> [Selected extract]:
=== Section Start ===

Gensler’s temporary Pavillon Notre-Dame uses charred timber as its primary building material

What once destroyed Notre-Dame will now serve to make it stronger.


By David Malone, Associate Editor | July 30, 2019

All renderings courtesy Gensler

Gensler has recently unveiled the design for the Pavillon Notre-Dame, which will provide a temporary place of worship in Parvis Square while the Notre-Dame Cathedral is being restored from the fire that nearly destroyed it just over 100 days ago.

The pavilion’s primary building material is charred timber. Not only will the charred timber provide the structure with added strength and durability, but it also symbolizes that what once destroyed Notre-Dame will now serve to make it stronger, according to Duncan Swinhoe, Regional Managing Principal, Gensler.

 

 

The pavilion acts as a sheltered nave and is reminiscent of the structural rhythms and forms of the Gothic cathedral. The roof is built of ETFE cushions and walls made of translucent polycarbonate, meaning the structure will be flooded with natural light.

=== Section End ===

> [Your instructions]:
Answer these questions from the article on the Pavillon Notre-Dame.
1. In which square will the temporary place of worship stand?
2. What position does Duncan Swinhoe hold at Gensler?
3. What are the pavilion's walls made of?

> [Information provided]:
=== Section Start ===

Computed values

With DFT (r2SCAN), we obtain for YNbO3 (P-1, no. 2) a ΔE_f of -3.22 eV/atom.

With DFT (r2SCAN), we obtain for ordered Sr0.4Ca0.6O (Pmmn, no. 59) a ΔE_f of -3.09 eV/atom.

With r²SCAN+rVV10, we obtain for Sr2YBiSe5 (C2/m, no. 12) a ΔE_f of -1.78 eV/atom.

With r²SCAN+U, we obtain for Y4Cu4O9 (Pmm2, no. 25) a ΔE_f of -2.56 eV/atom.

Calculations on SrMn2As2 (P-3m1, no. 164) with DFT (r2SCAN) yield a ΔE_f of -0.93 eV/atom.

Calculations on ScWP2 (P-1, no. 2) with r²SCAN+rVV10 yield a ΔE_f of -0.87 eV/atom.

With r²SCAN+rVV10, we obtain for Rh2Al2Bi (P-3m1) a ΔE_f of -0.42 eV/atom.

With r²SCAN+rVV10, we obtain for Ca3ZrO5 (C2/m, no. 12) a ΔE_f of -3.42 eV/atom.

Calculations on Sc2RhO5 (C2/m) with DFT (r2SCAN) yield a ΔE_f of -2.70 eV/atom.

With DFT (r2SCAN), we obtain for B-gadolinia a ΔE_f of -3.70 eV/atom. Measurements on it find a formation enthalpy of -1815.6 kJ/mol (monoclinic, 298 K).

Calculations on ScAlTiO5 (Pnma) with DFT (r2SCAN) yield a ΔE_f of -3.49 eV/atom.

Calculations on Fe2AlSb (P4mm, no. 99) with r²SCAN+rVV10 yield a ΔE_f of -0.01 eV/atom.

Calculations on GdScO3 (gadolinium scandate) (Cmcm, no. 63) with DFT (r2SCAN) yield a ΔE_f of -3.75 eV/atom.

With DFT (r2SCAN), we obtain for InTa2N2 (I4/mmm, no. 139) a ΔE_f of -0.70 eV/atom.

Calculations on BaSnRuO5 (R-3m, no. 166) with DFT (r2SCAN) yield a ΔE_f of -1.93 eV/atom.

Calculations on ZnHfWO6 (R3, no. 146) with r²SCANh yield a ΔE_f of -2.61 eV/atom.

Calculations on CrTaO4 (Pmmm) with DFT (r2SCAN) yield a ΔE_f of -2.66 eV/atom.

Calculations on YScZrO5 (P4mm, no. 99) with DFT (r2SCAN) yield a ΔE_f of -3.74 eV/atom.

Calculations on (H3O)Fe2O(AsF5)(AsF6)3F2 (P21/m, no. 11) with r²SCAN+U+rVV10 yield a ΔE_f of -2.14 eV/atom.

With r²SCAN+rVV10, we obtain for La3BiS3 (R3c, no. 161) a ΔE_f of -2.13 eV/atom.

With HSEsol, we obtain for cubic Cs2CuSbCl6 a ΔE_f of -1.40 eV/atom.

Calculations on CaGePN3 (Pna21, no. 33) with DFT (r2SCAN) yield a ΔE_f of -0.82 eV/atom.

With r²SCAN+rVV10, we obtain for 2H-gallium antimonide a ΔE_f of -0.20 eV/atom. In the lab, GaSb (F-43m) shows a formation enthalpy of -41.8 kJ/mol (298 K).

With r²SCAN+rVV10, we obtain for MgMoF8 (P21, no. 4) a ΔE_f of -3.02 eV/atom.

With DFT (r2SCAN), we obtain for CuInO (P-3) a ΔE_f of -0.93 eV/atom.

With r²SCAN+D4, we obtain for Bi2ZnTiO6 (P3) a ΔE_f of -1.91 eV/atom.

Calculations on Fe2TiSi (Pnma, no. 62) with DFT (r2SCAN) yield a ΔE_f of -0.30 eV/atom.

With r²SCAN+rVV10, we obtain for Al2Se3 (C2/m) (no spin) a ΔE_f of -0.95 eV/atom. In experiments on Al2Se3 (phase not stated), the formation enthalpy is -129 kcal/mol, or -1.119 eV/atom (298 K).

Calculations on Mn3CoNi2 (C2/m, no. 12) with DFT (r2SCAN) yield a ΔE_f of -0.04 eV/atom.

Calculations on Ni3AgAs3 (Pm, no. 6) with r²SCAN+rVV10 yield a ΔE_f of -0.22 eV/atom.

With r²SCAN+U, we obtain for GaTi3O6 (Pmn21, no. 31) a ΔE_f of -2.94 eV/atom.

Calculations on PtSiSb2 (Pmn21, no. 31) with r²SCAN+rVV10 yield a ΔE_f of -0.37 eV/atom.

=== Section End ===
=== Section Start ===

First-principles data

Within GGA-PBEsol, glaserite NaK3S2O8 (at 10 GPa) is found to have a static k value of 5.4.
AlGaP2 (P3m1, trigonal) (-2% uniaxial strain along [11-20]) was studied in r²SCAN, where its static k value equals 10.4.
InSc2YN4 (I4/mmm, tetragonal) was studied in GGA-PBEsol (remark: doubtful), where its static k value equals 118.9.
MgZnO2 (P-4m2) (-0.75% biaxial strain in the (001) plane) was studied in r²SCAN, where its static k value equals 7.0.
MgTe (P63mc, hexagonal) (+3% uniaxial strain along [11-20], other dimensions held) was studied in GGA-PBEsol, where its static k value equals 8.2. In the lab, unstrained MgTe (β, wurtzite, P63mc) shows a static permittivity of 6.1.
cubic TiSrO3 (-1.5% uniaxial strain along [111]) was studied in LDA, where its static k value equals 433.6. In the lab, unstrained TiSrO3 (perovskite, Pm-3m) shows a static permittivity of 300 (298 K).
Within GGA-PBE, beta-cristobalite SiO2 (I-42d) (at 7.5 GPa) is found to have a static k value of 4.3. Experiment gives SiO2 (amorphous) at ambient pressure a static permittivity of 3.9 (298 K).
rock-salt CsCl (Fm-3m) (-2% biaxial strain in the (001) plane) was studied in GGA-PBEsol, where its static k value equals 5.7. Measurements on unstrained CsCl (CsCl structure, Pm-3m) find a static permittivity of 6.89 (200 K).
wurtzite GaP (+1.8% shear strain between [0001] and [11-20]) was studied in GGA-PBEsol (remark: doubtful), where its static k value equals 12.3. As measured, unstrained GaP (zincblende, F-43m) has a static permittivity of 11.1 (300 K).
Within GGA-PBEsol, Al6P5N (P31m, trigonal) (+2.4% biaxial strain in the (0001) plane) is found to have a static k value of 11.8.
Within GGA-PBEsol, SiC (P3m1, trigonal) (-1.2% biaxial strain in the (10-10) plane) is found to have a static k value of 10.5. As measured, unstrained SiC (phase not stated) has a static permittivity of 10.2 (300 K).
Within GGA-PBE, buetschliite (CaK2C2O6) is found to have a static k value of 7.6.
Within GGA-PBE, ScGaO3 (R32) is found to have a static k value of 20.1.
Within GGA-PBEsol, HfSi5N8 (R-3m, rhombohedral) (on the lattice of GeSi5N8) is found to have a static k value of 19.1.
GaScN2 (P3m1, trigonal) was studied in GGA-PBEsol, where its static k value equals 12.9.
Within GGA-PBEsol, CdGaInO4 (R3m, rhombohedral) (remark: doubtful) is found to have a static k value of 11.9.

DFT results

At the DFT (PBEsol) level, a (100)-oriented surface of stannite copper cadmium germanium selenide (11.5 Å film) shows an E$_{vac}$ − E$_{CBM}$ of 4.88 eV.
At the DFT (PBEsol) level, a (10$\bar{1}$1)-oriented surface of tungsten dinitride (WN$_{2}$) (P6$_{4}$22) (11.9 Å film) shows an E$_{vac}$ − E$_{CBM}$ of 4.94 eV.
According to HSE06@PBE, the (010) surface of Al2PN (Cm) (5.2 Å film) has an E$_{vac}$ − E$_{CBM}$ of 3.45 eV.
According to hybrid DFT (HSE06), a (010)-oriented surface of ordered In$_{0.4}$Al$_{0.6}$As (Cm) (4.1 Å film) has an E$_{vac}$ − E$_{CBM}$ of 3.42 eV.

=== Section End ===
=== Section Start ===

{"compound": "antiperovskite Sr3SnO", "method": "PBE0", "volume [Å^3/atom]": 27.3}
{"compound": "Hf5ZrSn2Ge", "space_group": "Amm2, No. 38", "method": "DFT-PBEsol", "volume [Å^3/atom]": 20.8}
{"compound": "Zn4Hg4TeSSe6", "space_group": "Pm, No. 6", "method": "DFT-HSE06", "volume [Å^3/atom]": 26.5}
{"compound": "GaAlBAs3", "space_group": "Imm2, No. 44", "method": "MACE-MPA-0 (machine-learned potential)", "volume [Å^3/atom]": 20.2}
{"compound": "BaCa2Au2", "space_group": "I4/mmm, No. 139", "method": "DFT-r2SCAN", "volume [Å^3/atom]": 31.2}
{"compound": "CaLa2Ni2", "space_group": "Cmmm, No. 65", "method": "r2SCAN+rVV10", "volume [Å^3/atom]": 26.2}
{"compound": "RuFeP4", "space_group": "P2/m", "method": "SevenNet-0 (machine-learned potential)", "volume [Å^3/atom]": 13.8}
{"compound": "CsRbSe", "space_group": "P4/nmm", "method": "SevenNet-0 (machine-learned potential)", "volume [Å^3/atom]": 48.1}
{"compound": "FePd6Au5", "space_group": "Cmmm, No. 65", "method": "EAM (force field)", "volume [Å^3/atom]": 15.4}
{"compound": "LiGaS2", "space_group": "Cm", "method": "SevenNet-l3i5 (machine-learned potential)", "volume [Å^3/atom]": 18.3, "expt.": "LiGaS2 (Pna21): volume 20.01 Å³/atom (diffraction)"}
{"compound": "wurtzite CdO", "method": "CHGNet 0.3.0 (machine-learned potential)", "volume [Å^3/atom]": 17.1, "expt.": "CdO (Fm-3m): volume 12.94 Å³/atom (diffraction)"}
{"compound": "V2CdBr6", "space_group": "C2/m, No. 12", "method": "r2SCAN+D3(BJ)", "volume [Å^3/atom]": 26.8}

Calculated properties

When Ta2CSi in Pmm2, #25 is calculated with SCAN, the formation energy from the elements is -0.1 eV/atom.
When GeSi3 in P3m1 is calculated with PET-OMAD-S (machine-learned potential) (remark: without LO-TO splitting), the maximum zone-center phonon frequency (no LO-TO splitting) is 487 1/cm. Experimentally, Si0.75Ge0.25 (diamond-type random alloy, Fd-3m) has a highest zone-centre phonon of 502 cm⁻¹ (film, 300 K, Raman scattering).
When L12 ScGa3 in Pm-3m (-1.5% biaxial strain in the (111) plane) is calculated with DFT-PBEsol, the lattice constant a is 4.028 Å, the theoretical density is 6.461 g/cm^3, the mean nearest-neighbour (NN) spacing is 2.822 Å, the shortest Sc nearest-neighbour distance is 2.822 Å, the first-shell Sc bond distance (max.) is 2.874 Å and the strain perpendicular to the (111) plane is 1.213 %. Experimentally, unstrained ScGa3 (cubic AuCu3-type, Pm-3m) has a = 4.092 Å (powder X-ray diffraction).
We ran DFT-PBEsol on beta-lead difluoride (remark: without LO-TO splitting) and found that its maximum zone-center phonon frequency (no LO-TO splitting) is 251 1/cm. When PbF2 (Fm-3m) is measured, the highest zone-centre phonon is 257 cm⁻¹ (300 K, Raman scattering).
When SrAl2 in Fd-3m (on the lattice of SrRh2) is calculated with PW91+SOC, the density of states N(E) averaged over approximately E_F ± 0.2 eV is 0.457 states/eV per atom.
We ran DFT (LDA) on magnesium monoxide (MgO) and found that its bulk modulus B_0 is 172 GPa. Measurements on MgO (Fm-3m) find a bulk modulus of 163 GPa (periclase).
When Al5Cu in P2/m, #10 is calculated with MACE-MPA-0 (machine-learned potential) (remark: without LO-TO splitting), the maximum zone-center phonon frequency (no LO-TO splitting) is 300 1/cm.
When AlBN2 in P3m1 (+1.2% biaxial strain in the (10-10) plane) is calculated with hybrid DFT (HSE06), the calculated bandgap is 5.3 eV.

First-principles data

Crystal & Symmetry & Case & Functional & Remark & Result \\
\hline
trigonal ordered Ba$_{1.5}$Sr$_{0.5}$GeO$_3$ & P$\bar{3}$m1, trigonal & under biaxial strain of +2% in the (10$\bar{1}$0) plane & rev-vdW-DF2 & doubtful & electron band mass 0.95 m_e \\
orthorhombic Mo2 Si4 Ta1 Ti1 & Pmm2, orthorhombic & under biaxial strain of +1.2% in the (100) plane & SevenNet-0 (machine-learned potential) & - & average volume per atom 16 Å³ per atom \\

=== Section End ===

> [Response box]:
1. Parvis Square
2. Regional Managing Principal
3. Translucent polycarbonate